The legend of Semiramis was recounted by both Ctesias of Cnidus and Diodorus Siculus, from which the popular accounts of her exist today. Here, she is written as the demigoddess wife of Onnes, general of King Ninus. Her wise counsel and her bravery in battle caused Ninus to fall in love with her; to gain her as a wife, he drove Onnes to madness and ultimately suicide. Upon the death of her second husband during a war with the Bactrians, Semiramis disguised herself as her son, Ninyas, in order to lead her husband's army, who believed they were taking orders from the new king. After this, she continued to rule in her own right for 42 years, refortifying Babylon and expanding her empire. She was also credited for several innovations, such as the castration of eunuchs and the damming of the Euphrates River.
However, Semiramis began to be viewed in a negative light in later centuries, first in Armenian legend (stated to have started a war with the Armenians when their king refused to marry her, resulting in their beloved king's death), and then by Christian writers, who painted her as a lustful, incestuous queen who raped her own son, passing a law to make incest between parents and children legal.
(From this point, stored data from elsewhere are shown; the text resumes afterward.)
Formula, Symmetry, Theory, Remark, Result
Ru2Al3, I4/mmm, optB88-vdW//rev-vdW-DF2, not checked against measurements, Gf at 200 °C (harmonic phonon calculation) -0.665 eV per atom; Gf at 300 °C (harmonic phonon calculation) -0.661 eV per atom; Gf at 400 °C (harmonic phonon calculation) -0.656 eV per atom
tetragonal ZnI2, "I41/acd, No. 142", rev-vdW-DF2, not checked against measurements, "free energy of formation at 200 °C from solid zinc and I2 gas at 1 bar, with harmonic phonons -0.585 eV per atom; free energy of formation at 300 °C from solid zinc and I2 gas at 1 bar, with harmonic phonons -0.534 eV per atom; free energy of formation at 400 °C from solid zinc and I2 gas at 1 bar, with harmonic phonons -0.484 eV per atom"
alpha-Zn3P2, -, RPBE//rev-vdW-DF2, not checked against measurements, "ΔGf at T = 200 °C (harmonic, reference states: solid Zn, black P) -0.245 eV per atom; ΔGf at T = 300 °C (harmonic, reference states: solid Zn, black P) -0.248 eV per atom; ΔGf at T = 400 °C (harmonic, reference states: solid Zn, black P) -0.250 eV per atom"
β-PtI2, P21/c, r2SCAN+rVV10//rev-vdW-DF2, not checked against measurements, "free energy of formation at 200 °C from solid platinum and I2 gas at 1 bar, with harmonic phonons -0.166 eV per atom; free energy of formation at 300 °C from solid platinum and I2 gas at 1 bar, with harmonic phonons -0.113 eV per atom; free energy of formation at 400 °C from solid platinum and I2 gas at 1 bar, with harmonic phonons -0.061 eV per atom"
V4Al23, P63/mmc, RPBE//rev-vdW-DF2, not checked against measurements, Gf at 200 °C (harmonic phonon calculation) -0.146 eV per atom; Gf at 300 °C (harmonic phonon calculation) -0.142 eV per atom; Gf at 400 °C (harmonic phonon calculation) -0.138 eV per atom
δ-Pd2Al3, P-3m1, optB88-vdW//rev-vdW-DF2, not checked against measurements; counts from a falsely ferromagnetic state of an element, Gf at 200 °C (harmonic phonon calculation) -0.775 eV per atom; Gf at 300 °C (harmonic phonon calculation) -0.772 eV per atom; Gf at 400 °C (harmonic phonon calculation) -0.770 eV per atom
ZrB12, Fm-3m, RPBE//rev-vdW-DF2, not checked against measurements, Gf at 200 °C (harmonic phonon calculation) -0.224 eV per atom; Gf at 300 °C (harmonic phonon calculation) -0.226 eV per atom; Gf at 400 °C (harmonic phonon calculation) -0.227 eV per atom
cubic NbO, "Pm-3m, No. 221", RPBE//rev-vdW-DF2, not checked against measurements; has imaginary modes, "free energy of formation at 200 °C from solid niobium and O2 gas at 1 bar, with harmonic phonons -1.612 eV per atom; free energy of formation at 300 °C from solid niobium and O2 gas at 1 bar, with harmonic phonons -1.564 eV per atom; free energy of formation at 400 °C from solid niobium and O2 gas at 1 bar, with harmonic phonons -1.518 eV per atom"
CdCl2-type NiI2, -, RPBE//rev-vdW-DF2, not checked against measurements; open d shells are described poorly without a U, "free energy of formation at 200 °C from solid nickel and I2 gas at 1 bar, with harmonic phonons 0.144 eV per atom; free energy of formation at 300 °C from solid nickel and I2 gas at 1 bar, with harmonic phonons 0.195 eV per atom; free energy of formation at 400 °C from solid nickel and I2 gas at 1 bar, with harmonic phonons 0.245 eV per atom"
hexagonal Al5Co2, "P63/mmc, No. 194", r2SCAN+rVV10//rev-vdW-DF2, not checked against measurements, Gf at 200 °C (harmonic phonon calculation) -0.385 eV per atom; Gf at 300 °C (harmonic phonon calculation) -0.380 eV per atom; Gf at 400 °C (harmonic phonon calculation) -0.375 eV per atom
Zr3P, P42/n, r2SCAN+rVV10//rev-vdW-DF2, not checked against measurements, "ΔGf at T = 200 °C (harmonic, reference states: solid Zr, black P) -0.949 eV per atom; ΔGf at T = 300 °C (harmonic, reference states: solid Zr, black P) -0.944 eV per atom; ΔGf at T = 400 °C (harmonic, reference states: solid Zr, black P) -0.939 eV per atom"
rhombohedral B6P, "R-3m, No. 166", rev-vdW-DF2, not checked against measurements, "formation free energy at 200 °C with harmonic phonons, referenced to α-boron and black phosphorus -0.285 eV per atom; formation free energy at 300 °C with harmonic phonons, referenced to α-boron and black phosphorus -0.283 eV per atom; formation free energy at 400 °C with harmonic phonons, referenced to α-boron and black phosphorus -0.281 eV per atom"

Compound	Space group	System	Theory	Remark	Result
CsAgF3 perovskite	I4/mcm	-	GGA-PBE	-	electronic density of states near the Fermi level (within about 0.4 eV) 0.247 states/eV per atom
MgO3Zn2	Imm2	(0 1 0) face, slab thickness = 14.7 Å	GGA-PBE	-	ionisation energy 6.09 eV
SnBi	-	(100) film, about 9 Å thick	GGA-PBE	-	work function 4.20 eV
FeNiPt	P3m1	Cu_Pt center, 11.1% Cu doping	GGA-PBE	-	electronic density of states near the Fermi level (within about 0.4 eV) 0.928 states/eV per atom; spin polarization around the Fermi energy -53.65 %; cell spin magnetic moment 33.78 μ_B; largest on-site spin moment 2.857 μ_B
AlAsInP	I212121	-	PBE+D4	doubtful: it includes the strain energy of another functional's geometry	energy of mixing ΔE_mix (reference states: In2PAs and Al2PAs, both in space group P-4m2) -1.482 meV per atom
GeSi4Sn	Imm2	-	GGA-PBEsol	-	bulk modulus K 77 GPa
AgCa	Cmcm	(0 0 1) face, slab thickness = 11.7 Å	GGA-PBE	-	γ_surf 0.65 J/m^2
Sn	P63/mmc	-	LDA	doubtful	electronic density of states near the Fermi level (within about 0.2 eV) 0.037 states/eV per atom
InAl5	C2/m	(010) surface, 13.6 Å film	LDA	doubtful: it includes the strain energy of another functional's geometry	γ_surf 1.03 J/m^2
SSb2SeTe	-	neutral V_Te center (3-fold site) in a sheet, 20 atoms per supercell	GGA-PBEsol	doubtful	electron affinity 4.58 eV
FeMnNi2	Pmmm	(1 1 0) face, slab thickness = 6.0 Å	GGA-PBEsol	not the ground state	electronic density of states near the Fermi level (within about 0.2 eV) 1.186 states/eV per atom; spin polarization around the Fermi energy -23.08 %; largest on-site spin moment 3.426 μ_B
Si4Ge3C	P-43m	Al substituting for Si, 12.5% Al	LDA	-	electronic density of states near the Fermi level (within about 0.4 eV) 0.193 states/eV per atom
HfS6Zr2	-	2D form	GGA-PBEsol	-	cell parameter a 3.620 angstrom; cell parameter along the b axis 18.80 angstrom; vertical distance between the top and bottom atoms 2.902 angstrom
C3GeSiSn	Cm	-	TPSS	doubtful: it includes the strain energy of another functional's geometry	energy of mixing ΔE_mix (reference states: SnSi2C3 and SnGe2C3, both in space group P3m1) -2.963 meV per atom
ordered Zr0.5Ti0.5O2	Pmc21	neutral V_Ti center, 24-atom cell, chemical potentials of the pure elements	r²SCAN	doubtful: it includes the strain energy of another functional's geometry	formation enthalpy 16.26 eV
MgS	P63mc	neutral V_Mg center (site 2 of 4), 48 atoms per supercell	GGA-PBEsol	-	average displacement of first-nearest-neighbor atoms away from the defect site 0.055 angstrom; maximum change in position of a host atom 0.089 angstrom
WO2	-	(100) film, about 10 Å thick	GGA-PBEsol	-	calculated E_gap 0.00 eV
Br4Cd3F2	I4/mmm	(1 0 0) face, slab thickness = 15.8 Å	GGA-PBEsol	-	γ_surf 0.11 J/m^2
AlAu	P21/m	(1 0 0) face, slab thickness = 19.1 Å	r²SCAN	-	work function 4.33 eV
HfNTi	Pmn21	(1 0 0) face, slab thickness = 4.7 Å	PBE+rVV10L	doubtful: it includes the strain energy of another functional's geometry	γ_surf 2.61 J/m^2
BGaSb2	R3m	(11-20) face, slab thickness = 4.0 Å	r²SCAN	-	calculated E_gap 1.11 eV
Si	Ia-3	(1 1 0) face, H-capped slab of thickness 7.1 Å	GGA-PBE	-	film thickness t between the outermost non-hydrogen atom centers 6.829 angstrom; shortest distance between non-H atoms 2.312 angstrom
Pb6S5Se	P2/m	-	MACE-MPA-0 (machine-learned potential)	-	G_VRH 24.26 GPa; Hill Young's modulus EH 62.42 GPa
ordered Hf0.5Zr0.5S2	C2/m	2D form, number of layers: 1	PBE0@PBE	-	calculated E_gap 2.72 eV
Co4Fe5Ni	P4/mmm	Cu_Fe center (next to 8 Co), 10% Cu doping	GGA-PBEsol	-	cell parameter a 2.811 angstrom; cell parameter along the c axis 13.85 angstrom; ⟨dNN⟩ (dopant site, 8-fold coordination) 2.447 angstrom; atomic volume change ΔΩ/Ω0 -0.303 %
wurtzite SiGe	P63mc	(11-20) surface, 5.9 Å film, hydrogen-capped	RPBE	-	electron affinity 2.74 eV
Sn2Si3CGe4	Cm	(010) surface, 3.9 Å film	GGA-PBE	-	electron affinity 4.24 eV
InCu3O2	P2	-	MACE-MPA-0 (machine-learned potential)	-	bulk modulus K 55 GPa
Br6Cs2LiSb	Amm2	-	GGA-PBE	-	calculated E_gap 0.57 eV
GaLiS2	Pna21	(1 0 0) face, slab thickness = 6.5 Å	PBE0@PBE	-	electron affinity 2.79 eV
CSi7	Pmm2	Al_C center, sublattice concentration 1/4	GGA-PBE	doubtful: it includes the strain energy of another functional's geometry	ΔE_sub -0.35 eV
AgO3Ta	R-3c	-	GGA-PBEsol	-	calculated E_gap 1.69 eV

We ran PET-OMAD-S (machine-learned potential) on Sb4Se3Te3 [Immm] and found that its lowest q = 0 optical phonon frequency ν_opt (minus sign if imaginary) is -29.70 1/cm.
When Au4ZnGe [Fddd, no. 70] is calculated with DFT-PBEsol, the DOS within ~0.4 eV of E_F is 0.368 states/eV per atom.
We ran DFT-HSE06 on a (100) slab of Ti2PdSi2 [P4/mbm, no. 127] (9.3 Å slab) and found that its DOS within ~0.2 eV of E_F is 0.527 states/eV per atom.
When the point defect Mn(Ni) (next to 6 Fe and 6 Ni) in Fe2Ni7 [P-31m, no. 162] (site fraction 1/21) is calculated with DFT-HSE06 (remark: doubtful: the cells may be in different spin or electronic states, so their differences needn't come from the stated change), the DOS within ~0.4 eV of E_F is 0.280 states/eV per atom, the degree of spin polarisation around E_F is -21.50 %, the net magnetic moment of the simulation cell (spin only) is 40.83 Bohr magnetons and the maximum local spin moment is 3.987 Bohr magnetons.
We ran DFT-PBEsol on SrMnPdAs2 [I-4m2, no. 119] and found that its computed band gap is 0.00 eV.
When the neutral point defect Va(O) (site 2 of 4) in Cs2Li2TiO4 [P-1, no. 2] (36-site supercell) is calculated with PBEsol+DMFT, the largest persistent d-electron local moment in the paramagnet is 0.067 Bohr magnetons and the max. d-shell μ_inst is 1.274 Bohr magnetons.
We ran PET-OMAD-S (machine-learned potential) on the (110) surface of Al2SiTe [I-42d] (10.5 Å film) and found that its E_surf is 0.71 J m⁻².
We ran DFT-r2SCAN on In2AlGaP2As2 [P2] and found that its transverse elastic wave velocity in the polycrystal is 2.918 km/s and its Debye temperature from elastic wave velocities is 334.4 K.
When Au substituting for Ni (5-fold site) in YNi3Si3 [I4/mmm] (1 in 12) is calculated with rMS-RPBEl, the DOS within ~0.4 eV of E_F is 0.358 states/eV per atom.
When Ag2GeTe3 [Cmc2_1, no. 36] is calculated with DFT-r2SCAN (remark: doubtful: the gap is so narrow that the bands may be inverted), the m_e* is 0.06 m0.
When ordered Si0.5Ge0.3Sn0.2 [Cm, no. 8] is calculated with SCAN, the computed max. energy gap near E_F is 0.266 eV and the computed HOMO-LUMO energy gap ΔE_HL is 0.266 eV.
When RbTlIn2I2Cl2 [P2/m, no. 10] is calculated with DFT-PBEsol, the enthalpy of formation is -0.93 eV per atom.
When the point defect Al(Fe) (next to 4 Fe, 2 Pd and 6 Pt) in Fe5Pt4Pd [P2/m, no. 10] (site fraction 1/20) is calculated with PBEsol+DMFT, the largest persistent d-electron local moment in the paramagnet is 2.783 Bohr magnetons and the max. d-shell μ_inst is 2.944 Bohr magnetons.
When the neutral point defect Va(Mn) (next to 12 Mn) in Mn7Fe [Fm-3m, no. 225] (32-site supercell) is calculated with DFT-r2SCAN, the DOS within ~0.4 eV of E_F is 0.790 states/eV per atom, the degree of spin polarisation around E_F is -58.33 % and the maximum local spin moment is 3.932 Bohr magnetons.
When FrZnAs [P-6m2] is calculated with DFT-r2SCAN, the average volume per atom is 31.7 Å3/atom.
We ran DFT-r2SCAN on the point defect Y(Zr) in MgZrNb2O8 [P2, no. 3] (site fraction 1/4) and found that its ΔE_sub is 2.43 eV.
When a sheet of ZrSnSe4 [P2/m, no. 10] (1L) is calculated with r2SCAN+rVV10, the DOS within ~0.2 eV of E_F is 0.146 states/eV per atom.
When the (101) surface of TiPtAu [P4/nmm] (9.3 Å film) is calculated with AM05, the DOS within ~0.2 eV of E_F is 0.721 states/eV per atom.
When the point defect S(Te) (site 4 of 4) in Cd5ZnTe6 [R3, no. 146] (site fraction 1/12) is calculated with DFT-HSE06, the computed max. energy gap near E_F is 1.578 eV and the computed HOMO-LUMO energy gap ΔE_HL is 1.578 eV.
We ran r2SCAN+SOC on a sheet of Ta3Mo3S5NSe6 (small pair separation) (remark: doubtful) and found that its work function Φ is 5.94 eV.
When CsRu2AsP [Cmcm, no. 63] is calculated with DFT-r2SCAN, the average volume per atom is 23.8 Å3/atom.
We ran TM on a (110) slab of TiVAl2 [P4/mmm, no. 123] (9.6 Å slab) and found that its DOS within ~0.2 eV of E_F is 0.770 states/eV per atom.
When the neutral point defect Pd(Ag) (6-fold site) in Ba3Pd2Ag7 [C2/m, no. 12] (36-site supercell) is calculated with DFT-PBEsol, the DOS within ~0.4 eV of E_F is 0.458 states/eV per atom.
We ran rev-vdW-DF2 on a (11-20) slab of MoRuGe [P-6m2, no. 187] (8.4 Å slab) and found that its work function Φ is 4.79 eV.
When IrIn3 [Cmcm, no. 63] is calculated with TM, the DOS within ~0.4 eV of E_F is 0.387 states/eV per atom.
When Cd substituting for In in La3InO6 [Cmc21] (1 in 4) is calculated with DFT-r2SCAN, the ΔE_sub is 2.82 eV.
We ran DFT-PBEsol on a (110) slab of Ra2TlTaO6 [Fm-3m, no. 225] (9.0 Å slab) (remark: doubtful: the cell isn't fully relaxed) and found that its computed band gap is 0.27 eV.
When the point defect Sc(Hf) in HfSi2 [C2/c, no. 15] (site fraction 1/10) is calculated with optPBE-vdW (remark: doubtful: it includes the strain energy of another functional's geometry), the ΔE_sub is -0.29 eV.
We ran DFT-HSE06 on a neutral As vacancy (site 1 of 2) in YScAs2O8 [I-4m2] (36-atom cell) and found that its computed max. energy gap near E_F is 2.165 eV, its computed HOMO-LUMO energy gap ΔE_HL is 0.254 eV, its net magnetic moment of the simulation cell (spin only) is 5 Bohr magnetons and its maximum local spin moment is 0.964 Bohr magnetons.
We ran DFT-HSE06 on γ-MoC [P-6m2, no. 187] and found that its DOS within ~0.4 eV of E_F is 0.171 states/eV per atom.
We ran DFT-PBEsol on Cs2ZnSnTe4 [I-42m, no. 121] and found that its m_e* is 0.36 m0.
When Cd6S4TeSe [C2, no. 5] is calculated with DFT-PBEsol, the average volume per atom is 21.5 Å3/atom.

the Fe-Pd-Pt-Ni compound Fe3PdPt3Ni2 (#8) was studied in DFT-r2SCAN, where its density of states within about 0.4 eV of the Fermi level equals 0.667 states/eV per atom, its spin polarisation near the Fermi level equals -58.77 %, its largest spin moment on one atom equals 3.335 μB and its energy of mixing from Fe3Pt4Ni2 and Fe3Pd4Ni2 in the C2/m structure equals 0.799 meV/atom. BaTeSe (#44) was studied in rev-vdW-DF2, where its density of states within about 0.4 eV of the Fermi level equals 0.171 states/eV per atom. N incorporated on the C sublattice (site 1 of 4) in ordered Si3.5Ge1.5C2 (#1) (1 out of 8) was studied in BEEF-vdW, where its density of states within about 0.4 eV of the Fermi level equals 0.165 states/eV per atom. Within WC, Ga incorporated on the Au sublattice in Rh-Au-In compound Rh2AuIn (#123) (doped with 25% gallium) is found to have a density of states within about 0.4 eV of the Fermi level of 0.759 states/eV per atom. Within BEEF-vdW, ordered CoAl0.5Ga1.5 (#224) is found to have a density of states within about 0.4 eV of the Fermi level of 0.646 states/eV per atom and an energy of mixing from CoAl2 and CoGa2 in the Fm-3m structure of -1.006 meV/atom. Within r2SCAN+D3(BJ)-ATM, B2 ZnSc is found to have a density of states within about 0.4 eV of the Fermi level of 0.742 states/eV per atom. Within DFT-PBEsol, Zn substituting for Si (4-fold site) in La2Pt4InSi3 (C222) (1 in 9) is found to have a density of states within about 0.4 eV of the Fermi level of 0.544 states/eV per atom. Se incorporated on the As sublattice (next to 6 In) in AlIn5As3Sb3 (#38) (1 out of 12) was studied in DFT-HSE06, where its density of states within about 0.4 eV of the Fermi level equals 0.306 states/eV per atom. the Pd-Co-Sn compound PdCoSn4 (#123) was studied in vdW-DF-cx, where its density of states within about 0.4 eV of the Fermi level equals 0.447 states/eV per atom. Within HISS, Pd incorporated on the Ni sublattice (12-fold site) in Mg-Ni compound MgNi3 (#115) (doped with 5.56% palladium) is found to have a density of states within about 0.4 eV of the Fermi level of 0.525 states/eV per atom. Cl substituting for P in Pd5ZnP (P4/mmm) (1 in 4) was studied in DFT-r2SCAN, where its density of states within about 0.4 eV of the Fermi level equals 0.370 states/eV per atom. Within DFT-HSE06, RhMnAsO (#129) is found to have a density of states within about 0.4 eV of the Fermi level of 0.162 states/eV per atom and a largest spin moment on one atom of 4.076 μB. Within DFT-r2SCAN, Al substituting for Zn (next to 10 Zn) in MgHfZn11 (P-1) (1 in 22) is found to have a density of states within about 0.4 eV of the Fermi level of 0.216 states/eV per atom. Within optPBE-vdW, TiRh3 (Pm-3m) is found to have a density of states within about 0.4 eV of the Fermi level of 0.928 states/eV per atom. Within rev-vdW-DF2, a neutral Se vacancy (next to 2 Hf and 1 Ta) in titanium hafnium tantalum selenide (TiHfTaSe6) (#1) (36-atom supercell) is found to have a density of states within about 0.4 eV of the Fermi level of 0.428 states/eV per atom. Al incorporated on the Ga sublattice (2-fold site) in Co-Ga compound CoGa5 (#140) (1 out of 20) was studied in DFT-r2SCAN, where its density of states within about 0.4 eV of the Fermi level equals 0.331 states/eV per atom. Within rMS-RPBEl, a neutral Cu vacancy in cubic perovskite potassium copper fluoride (40-atom supercell) is found to have a density of states within about 0.4 eV of the Fermi level of 0.306 states/eV per atom. the Mg-Ga-Al compound Mg3Ga2Al (#72) was studied in DFT-r2SCAN, where its density of states within about 0.4 eV of the Fermi level equals 0.295 states/eV per atom. A neutral Mg vacancy (site 2 of 5) in Mg-Co compound Mg13Co (#12) (28-atom supercell) was studied in r2SCAN-L, where its density of states within about 0.4 eV of the Fermi level equals 0.452 states/eV per atom. In substituting for Ga in HfPtGa (P-62c) (1 in 12) was studied in DFT-r2SCAN, where its density of states within about 0.4 eV of the Fermi level equals 0.290 states/eV per atom. Within r2SCAN+D3(BJ)-ATM, Se incorporated on the O sublattice (4-fold site) in orthorhombic lanthanum titanium trioxide (1 out of 24) is found to have a density of states within about 0.4 eV of the Fermi level of 0.475 states/eV per atom. Within DFT-PBEsol, neutral Cr on the As site in chromium arsenide (Cr3As) (#223) (32-atom supercell) is found to have a density of states within about 0.4 eV of the Fermi level of 0.891 states/eV per atom. Within HISS, Ti3Se4 (P63/m) (remark: doubtful: the average over energy may be far from the value at the Fermi level itself, and can even change the other way) is found to have a density of states within about 0.4 eV of the Fermi level of 0.325 states/eV per atom. Within HSEsol, Ge incorporated on the As sublattice in Sc4AsS4 (#87) (1 out of 4) is found to have a density of states within about 0.4 eV of the Fermi level of 0.226 states/eV per atom. Within HSE12s, a neutral Te vacancy in scandium platinum telluride (Sc6PtTe2) (#157) (27-atom supercell) is found to have a density of states within about 0.4 eV of the Fermi level of 0.827 states/eV per atom. Within rev-vdW-DF2, Sn incorporated on the Si sublattice (site 5 of 5) in hafnium cobalt nickel silicide (HfCo2NiSi5) (#156) (1 out of 20) is found to have a density of states within about 0.4 eV of the Fermi level of 0.382 states/eV per atom. Ga substituting for In in AuIn2 (Fm-3m) (1 in 16) was studied in OFR2 (remark: doubtful), where its density of states within about 0.4 eV of the Fermi level equals 0.312 states/eV per atom. I substituting for Te in Sc6OsTe2 (P-62m) (1 in 6) was studied in DFT-PBEsol, where its density of states within about 0.4 eV of the Fermi level equals 0.925 states/eV per atom. Neutral Ru on the Ti site in barium titanium ruthenium oxide (Ba2TiRuO6) (#123) (40-atom supercell) was studied in DFT-PBEsol, where its density of states within about 0.4 eV of the Fermi level equals 0.428 states/eV per atom, its spin polarisation near the Fermi level equals -3.44 %, its net spin moment of the cell equals 4.975 μB and its largest spin moment on one atom equals 0.962 μB. Mn incorporated on the Si sublattice in 1T-silicon ditelluride (#164) (1 out of 9) was studied in rVV10 (remark: doubtful), where its density of states within about 0.4 eV of the Fermi level equals 0.501 states/eV per atom and its net spin moment of the cell equals 2.541 μB. Neutral Ti on the W site in Ti-W compound Ti2W (#164) (27-atom supercell) was studied in r2SCAN+SOC, where its density of states within about 0.4 eV of the Fermi level equals 1.333 states/eV per atom. Within DFT-HSE06, neutral Ga on the Ti site in titanium molybdenum gallium carbide (TiMo2GaC2) (#194) (48-atom supercell) is found to have a density of states within about 0.4 eV of the Fermi level of 0.338 states/eV per atom.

Semiramis was later killed by her son.
- In The Inferno, Dante witnesses the soul of Semiramis along with the many other lustful souls who are condemned within the Tempest of Lustful Shades, within the second circle of Hell.
- Armenian legend also portrays her as lustful - namely, a homewrecker and a harlot.
- Indigenous Assyrians, who are currently centered around Iraq, northwest Iran, northeast Syria and southeast Turkey, still use Semiramis as a name for female children.